Centralization occurs when an organization, such as a company, government or other group, concentrates authority over the whole to a small group (for example, top management). This type of organizational structure reduces operational costs in three ways: it can exploit economies of scale, minimize duplication of efforts or procedures, and enjoy reduced regulatory costs. In addition, centralized organizations tend to enjoy greater efficiency and profitability.
Exploit Economies of Scale
When operations are centralized, it is easier to exploit economies of scale. The organization is able to take advantage of special pricing for products and services (for example, bulk pricing, volume discounts, single orders vs. multiple orders for the same things), as well as exploit economies of scale with regard to the reduction of learning costs. An organization can benefit from economies of scale in reference to transactions within the organization as well. Divisions or groups within the organization would have one set of rules and one set of procedures, streamlining the whole process. Inventory control and asset management are also streamlined.
Reduced Regulatory Costs
Costs can also be reduced through centralization in that centralized organizations have uniform rules and centralized enforcement. Centralization reduces overall regulatory costs as well as prevents regulatory arbitrage, creating a working environment that has greater consistency and better accountability. In this way, centralization can also be said to improve security.
Regulatory costs can also be reduced through the avoidance of overlapping regulatory compliance costs and efforts. By avoiding duplication of efforts, the organization can save considerably in time and money. Likewise, duplication of efforts can be eliminated in other ways; for example, if each division has to process a transaction for office paper, that takes far more time (and possibly money thanks to economies of scale) than if each processed a single transaction for the whole organization.

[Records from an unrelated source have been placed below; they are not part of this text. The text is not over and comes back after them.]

First-principles data

[HSE06] wurtzite CdSe(101̄0) surface, 3.7 Å film: IP = 6.10 eV; vs expt.: CdSe (P63mc): ionisation energy 6.62 eV (photoemission)
[PBEsol] trigonal GaIn₂P₃(112̄0) surface [P3m1], 6.1 Å film: IP = 5.29 eV
[HSE06@PBE] cubic double perovskite NbYBa₂O₆(1 1 0) surface, 6.0 Å film: IP = 6.15 eV
[r²SCAN+rVV10] In2GaSb3 [Imm2], (010) surface, 13.5 Å film: IP = 4.65 eV
[HSEsol] rhombohedral ordered YSc₀.₅In₀.₅N₂(112̄0) surface [R3̄m], 8.3 Å film: IP = 3.77 eV
[AM05] trigonal ZnCd₂S₂Se(112̄0) surface [P3m1], 4.1 Å film: IP = 5.84 eV
[WC] SnSiGe2 [P3m1], (11-20) surface, 6.2 Å film, hydrogen-capped: IP = 4.95 eV
[rev-vdW-DF2] rhombohedral Sb₂SeTe₂ [R3m], isolated sheet, 2 layers (remark: doubtful): IP = 4.73 eV
[PBEsol+D3] rhombohedral ordered In₀.₅Ga₀.₅Se [R3m], isolated sheet, 2 layers (remark: doubtful): IP = 5.17 eV
[BLYP] hexagonal diamond Si [P63/mmc], (10-10) surface, 6.6 Å film, hydrogen-capped: IP = 4.56 eV
[PBEsol] PbSe, (001) film, about 9 Å thick, with Ba for the outermost Pb: IP = 3.75 eV
[RPBE] rutile HfO₂(0 0 1) surface [P4₂/mnm], 8.0 Å film: IP = 5.02 eV
[LDA] wurtzite SiC(112̄0) surface, 7.7 Å film, hydrogen-capped: IP = 5.28 eV
[PBEsol] orthorhombic ordered Ga₀.₅Al₀.₅N(0 1 0) surface [Pmc2₁], 5.4 Å film: IP = 5.87 eV
[LDA] cubic ScNaCs₂F₆(1 1 0) surface [Fm3̄m], 6.1 Å film: IP = 7.96 eV
[PBE+D3(BJ)] HfZrP2Cl2 [Pm], sheet, 1 layer (remark: doubtful): IP = 6.58 eV
[RPBE] orthorhombic In₃P₂As(0 1 0) surface [Imm2], 6.4 Å film: IP = 4.89 eV
[PBEsol] scheelite-type ZrGeO₄(0 0 1) surface, 10.5 Å film: IP = 7.53 eV
[HSE06] hexagonal ThNa₂F₆(101̄0) surface [P6̄2m], 20.7 Å film: IP = 9.39 eV
[LDA] monoclinic ordered Ge₀.₅Si₀.₅O₂(0 0 1) surface [P2₁], 21.4 Å film: IP = 8.35 eV
[PBEsol+D3(BJ)] orthorhombic ordered CdS₀.₅Se₀.₅(0 1 0) surface [Pmc2₁], 7.3 Å film: IP = 5.66 eV
[PBE] GeSb₂Se₂Te₂, neutral Se vacancy (6-fold site) in a sheet, 28-atom cell (remark: doubtful): IP = 5.70 eV
[r²SCAN+D3(BJ)] monoclinic Ga₂GeSiO₇(0 1 0) surface [Cm], 12.2 Å film: IP = 7.60 eV
[HSE06@PBE] Na₂S, thin (111)-oriented layer, about 11 Å thick, with Ag for the outermost Na: IP = 6.11 eV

When Ti₆Rh₂Al (space group C2/m) is calculated with r2SCAN, the g(E_F) is 0.96 per eV per atom.

When ScHf₃Ir₂ (space group Pmc2₁) is calculated with r2SCAN, the g(E_F) is 0.77 per eV per atom.

We ran r2SCAN on Sc₃CSeF (space group P2₁/m) and found that its g(E_F) is 0.48 per eV per atom.

We ran r2SCAN on Ca₃Cu₁₁ (space group Immm) and found that its g(E_F) is 0.36 per eV per atom.

When SrLa₃Zn₄ (space group P4/mmm) is calculated with r2SCAN, the g(E_F) is 0.71 per eV per atom.

We ran r2SCAN on V₅FeIr₄ (space group P4/mmm) and found that its g(E_F) is 0.88 per eV per atom.

When CrAg₂Au₈ (space group P1̄) is calculated with r2SCAN, the g(E_F) is 0.29 per eV per atom.

When SrRhSi2 (space group R-3m) is calculated with r2SCAN, the g(E_F) is 0.61 per eV per atom.

We ran r2SCAN on CrFe2Pd9 (space group P4/mmm) and found that its g(E_F) is 0.78 per eV per atom.

We ran r2SCAN+rVV10 on TaNi2TeSe (space group Pnma) and found that its g(E_F) is 0.52 per eV per atom.

We ran r2SCAN on Ba8CuGa2 (space group C2/m) and found that its g(E_F) is 0.63 per eV per atom.

We ran r2SCAN on Y₂Pd₃AuAl₄ (space group P4̄m2) and found that its g(E_F) is 0.60 per eV per atom.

Simulation summary

ε-lutetium sulfide, +2% uniaxial strain along [11-20], other dimensions held
functional: PBEsol
average nearest-neighbor distance: 2.646 Å
minimum first-shell coordination distance d_min of Lu: 2.646 Å
largest Lu–ligand distance in the first coordination shell: 2.717 Å

MgCdZn2O4 in Pm, +3% biaxial strain in the (100) plane, other dimensions held
functional: PBE
average nearest-neighbor distance: 2.065 Å
minimum first-shell coordination distance d_min of Zn: 2.034 Å
largest Zn–ligand distance in the first coordination shell: 2.072 Å

TiZrPTe2, sheet, +2.4% uniaxial strain in its plane, at right angles to a shortest lattice vector
functional: PBEsol
average nearest-neighbor distance: 2.639 Å
thickness between the outermost atoms: 6.409 Å
minimum first-shell coordination distance d_min of Ti: 2.479 Å
largest Ti–ligand distance in the first coordination shell: 2.797 Å
in-plane transverse strain: -0.629 %

Be₂ClGaN₂ in P-6m2, on the lattice of Be2LuN2Cl
functional: PBE
average nearest-neighbor distance: 1.998 Å
⟨d⟩ from the Ga site to its 6 NNs: 2.281 Å

N₃NbTa₂ in P-6m2, +1.6% uniaxial strain along [1-100], other dimensions held
functional: PBE
average nearest-neighbor distance: 2.240 Å
minimum first-shell coordination distance d_min of N: 2.236 Å
largest N–ligand distance in the first coordination shell: 2.261 Å

Cu₂In₃Ni₂Sn in Pmm2, on the lattice of Au2Cu2In3Sn
functional: PBE
average nearest-neighbor distance: 2.687 Å
⟨d⟩ from the Ni site to its 9 NNs: 2.785 Å

BaGa₂H₂ in P-3m1, +3% uniaxial strain along [0001], other dimensions held
functional: r2SCAN
average nearest-neighbor distance: 1.886 Å
minimum first-shell coordination distance d_min of Ba: 2.701 Å
largest Ba–ligand distance in the first coordination shell: 2.701 Å

CuNiSn₂ in P-3m1, on the lattice of AgNiSn2
functional: PBE
average nearest-neighbor distance: 2.713 Å
⟨d⟩ from the Cu site to its 8 NNs: 2.802 Å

Q: What does r2SCAN meta-GGA give for high cristobalite (silicon(IV) oxide)?
A: The atomic volume is 17 Å^3/atom.
In experiments on it, the volume is 15.04 Å³/atom (diffraction).

Task: estimate the PET-MAD-S 1.6 (machine-learned potential) result for a two-dimensional crystal of CuSnO2 (+1% uniaxial strain along a shortest lattice vector).
Answer: elastic strain energy 0.704 meV per atom and 2D uniaxial stress σ (positive in tension) 0.610 N/m

Task: estimate the DFT (PBE) result for hcp cobalt metal in P63/mmc.
Answer: mean density of states in a window of roughly ±0.2 eV centred on EF 0.894 states/eV per atom, near-EF spin polarization -66.06 % and maximum atom-resolved spin moment 1.700 Bohr magnetons
In the lab, it shows an ordered moment of 1.72 μB (for Co, 0 K, neutron diffraction).

Task: estimate the PBEsol+D3(BJ) result for trigonal Au2Ga2SSe3 in P3m1 (remark: doubtful: it includes the strain energy of another functional's geometry).
Answer: heat of formation 0.0 eV per atom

Computed values

At the RPBE level, the (103) surface plane of NdNi₂Ge₂ (I4/mmm, no. 139) shows an adsorption energy of intact CO₂ (RPBE) of -0.45 eV.
At the r2SCAN meta-GGA level, ScWTc₂ (Fm-3m, no. 225) shows a volume per atom of 15.6 Å³ per atom.
According to r2SCAN meta-GGA, the (10-10) surface of Ti3Se4 (P63/m) (slab: large) has a DFT-r2SCAN adsorption energy of atomic hydrogen of -1.23 eV.
According to PET-MAD, on structures that it relaxed and DFT didn't, the (001) surface plane of Ca₂Pd₂Ag (Immm, no. 71) (remark: on (001), nearest to Ca and Pd) has a ΔE‡(H₂O* dissociation, MLIP//MLIP) of 0.24 eV, a MLIP transition-state energy for H₂O dissociation on MLIP-relaxed structures of -0.67 eV and an E_ads(dissociated H₂O, adjacent fragments, MLIP//MLIP) of -2.28 eV.
According to r2SCAN, at 300 K with vibrations, ZrTaN (P4/nmm, no. 129) has a mean atomic volume at T = 300 K (r²SCAN, lattice vibrations included) of 14.56 Å³ per atom.
At the band alignment in G0W0 (on r2SCAN's bands) level, the (010) surface plane of Pr(CN₂)F (Cmcm, no. 63) (atoms: as cut) (remark: 4f levels left out) shows a G0W0 ionization potential of 8.96 eV and a depth of the G0W0 quasiparticle conduction band edge below the vacuum level of 3.82 eV.
At the r2SCAN+rVV10 level, the (111) surface of Sr2HfS4 (Pbam) (remark: about 0.8 eV more on a face of like energy) shows an electron affinity (semilocal DFT) of 2.65 eV and a semilocal ionisation potential IP = E_vac − EV of 4.45 eV.
At the r2SCAN+rVV10 level, the (110) surface plane of Mo₃Zn₂N (P4₁32, no. 213) shows an E_surf of 2.61 J/m^2.
At the r2SCAN+rVV10 level, GdB (Cmcm) shows a volume per atom of 18.8 Å³ per atom.
At the r2SCAN meta-GGA level, Pr₃Ni₄As₄ (Immm, no. 71) (remark: 4f moments left out) shows a magnetic moment of 0.00 Bohr magnetons per atom.
According to PET-OMAD, anharmonic (SCPH), on a structure that the potential relaxed and DFT didn't, B3 MgS (temperature: 300) has a degree of anharmonicity σ at 300 K from SCPH with a machine-learning interatomic potential, neglecting zero-point vibrations of 0.23.
According to r2SCAN meta-GGA, Sc₂Zr₂N₃ (C2/m, no. 12) has a volume per atom of 13.5 Å³ per atom.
Calculated properties

When body-centered cubic Ba (under 3 GPa) is calculated with PET-OMAD-S (machine-learned potential), the elastic constant C11 is 10.61 GPa, the elastic constant C12 is 22.33 GPa and the elastic constant C44 is 2.97 GPa. When Ba (Im-3m) at ambient pressure is measured, the C11 is 12.6 GPa (single crystal), the C12 is 8 GPa (single crystal) and the C44 is 9.5 GPa (single crystal). We ran DFT (PBEsol) on SrZn2Sb2 (P-3m1) (remark: doubtful: the cell is unstable against strain in DFT) and found that its elastic constant C11 is 89.57 GPa, its elastic constant C12 is 33.63 GPa, its elastic constant C13 is 28.34 GPa, its elastic constant C33 is 73.77 GPa and its elastic constant C44 is -17.83 GPa.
Computed values

formula  space group  system  functional  m_e* [m0]
GaAlSb2  P-4m2  +1.2% biaxial strain in the (001) plane  PBE+D3  0.03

DFT results

* Mn7CrCo (space group Fmm2): PBEsol average volume per atom 10.4 A^3/atom
* Sb2SSeTe (space group P21/m, #11): HSE06+D3 average volume per atom 29.2 A^3/atom
* Y4Si3GeO14 (space group P21, #4): HSE06 average volume per atom 12.4 A^3/atom
* Sc3Zr3MnSb2 (space group P-62m, #189): PBEsol (remark: doubtful: it relaxed to a cell whose proportions differ from the given one's by over 8%) average volume per atom 21.1 A^3/atom
* In2S2Se (space group C2/c, #15): PBEsol average volume per atom 23.1 A^3/atom
* Ni2Cu5 (space group Immm, #71): EAM (force field) average volume per atom 11.6 A^3/atom
* Pt2Se3Te (space group P21/m, #11): rVV10 average volume per atom 23.1 A^3/atom
* paratellurite (tellurium(IV) oxide): MACE-MPA-0 (machine-learned potential) average volume per atom 16.1 A^3/atom [measured: volume 14.66 Å³/atom (diffraction)]
* Al8PNAs2Bi2Sb2 (space group Pm, #6): PBEsol average volume per atom 24.9 A^3/atom
* LaYS3 (lanthanum yttrium sulfide) (space group P21/m, #11): PBEsol average volume per atom 24.2 A^3/atom
* Zr12Ag2ZnGa (space group Fm-3, #202): PET-MAD-S 1.6 (machine-learned potential) average volume per atom 21.1 A^3/atom
* BaMgGaSn2 (space group I-4m2, #119): PBEsol average volume per atom 27.7 A^3/atom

According to GW (G₀W₀@r2SCAN), tungsten telluride (WTe2) (P-6m2) has a theoretical band gap Eg of 1.26 eV. Experimentally, WTe2 (6-layer polytype, Pmn21) has a band gap of 0.03 eV (film, doped, 2 layers, 10 K, ARPES). According to r2SCAN+rVV10, Rb2TiI6 (Fm-3m) has an electron density-of-states effective mass of 6.0 m_e, an effective conduction band density of states (300 K) of 3.7e+20 cm⁻³, a ΔE to next CB of 0.00 eV, a hole effective mass mh* of 1.0 m_e, a mdh* of 4.0 m_e and a Nv at 300 K of 2e+20 cm⁻³. At the r2SCAN meta-GGA level, Rh3PtB2 (Pm) shows a stiffness matrix element C46 of -1.3 GPa. At the r2SCAN+rVV10 level, KBaNbSe4 (P21/m) shows a magnitude of the Ba quadrupole coupling constant of 30.4 MHz, a highest nuclear quadrupole resonance frequency of barium of 17.1 MHz, a niobium electric field gradient (Vzz) of -3.39 ×10²¹ V/m², an EFG asymmetry parameter η at the Nb site of 0.52, a magnitude of the Nb quadrupole coupling constant of 26.3 MHz and a highest nuclear quadrupole resonance frequency of niobium of 4.28 MHz. According to r2SCAN meta-GGA, La6CoRu (R-3) has a CIELAB lightness of 80, a CIE a* of 1, a CIELAB b* of 1 and a chroma C* of 1. At the r2SCAN meta-GGA level, Y3Pd4Ge4 (Immm) shows an Y 4d contribution to N(EF) in states per eV per Y atom of 0.65, a Pd 4d contribution to N(EF) in states per eV per Pd atom of 0.39, a Ge 4s contribution to N(EF) in states per eV per Ge atom of 0.022 and a Ge 4p contribution to N(EF) in states per eV per Ge atom of 0.54. According to r2SCAN meta-GGA, SrIn4Ga (Cmcm) has a DOS at the Fermi level of 0.42 per eV per atom. At the HSE06 hybrid DFT level, Cs2AgLaI6 (P-3m1) shows a theoretical band gap Eg of 3.37 eV. According to r2SCAN+rVV10, BaNiBiAs (P4/nmm) has a CIELAB lightness of 76, a CIE a* of 6, a CIELAB b* of 9 and a chroma C* of 11. According to r2SCAN meta-GGA, Co2NiIrAl4 (R-3m) has an average Bader volume of Co of 16.0 Å³, an average Bader volume of Ni of 18.3 Å³, an average Bader volume of Ir of 27.1 Å³ and an average Bader volume of Al of 5.1 Å³. According to r2SCAN+rVV10, C2H8Mn2N2Se2 (Pbca) has an effective electron mass in the a direction of 3.9 m_e and an effective electron mass in the c direction of 50 m_e. According to r2SCAN+rVV10, BaAu2SbAs (P21/m) has an average volume per atom of 24.5 A^3/atom. At the r2SCAN meta-GGA level, triclinic bikitaite (Li2Al2Si4O11(OH)2·H2O) shows a stiffness matrix element C11 of 116 GPa, a stiffness matrix element C12 of 12.7 GPa, a stiffness matrix element C13 of 24.0 GPa, a stiffness matrix element C22 of 120 GPa, a stiffness matrix element C23 of 30.5 GPa and a stiffness matrix element C33 of 97.7 GPa. At the r2SCAN meta-GGA level, K3Ac2CdO6 (C2/m) shows a nearest-neighbour bond length d(Cd–O) of 2.31 angstrom, a nearest-neighbour bond length d(Ac–O) of 2.42 angstrom and a nearest-neighbour bond length d(K–O) of 2.75 angstrom. According to r2SCAN meta-GGA, Na3LiPb3O8 (R-3m) has an energy spacing of the two uppermost valence bands of 0.00 eV. According to r2SCAN meta-GGA, ZrInGa2 (P4/mmm) has an absorptive part of the interband relative permittivity at 3 eV of 15 and an absorptive part of the interband relative permittivity at 5 eV of 13.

Greater Efficiency and Response
All in all, these factors contribute to greater organizational efficiency costwise, but a centralized organization enjoys other, less quantifiable, advantages. For instance, centralized organizations tend to be able to respond more quickly and more effectively to changes in the market. Centralization can also increase efficiency with regard to data tracking, allowing the organization to be more precise in the feedback it tracks, as it pertains to functions within the organization and sales as well as marketing effectiveness.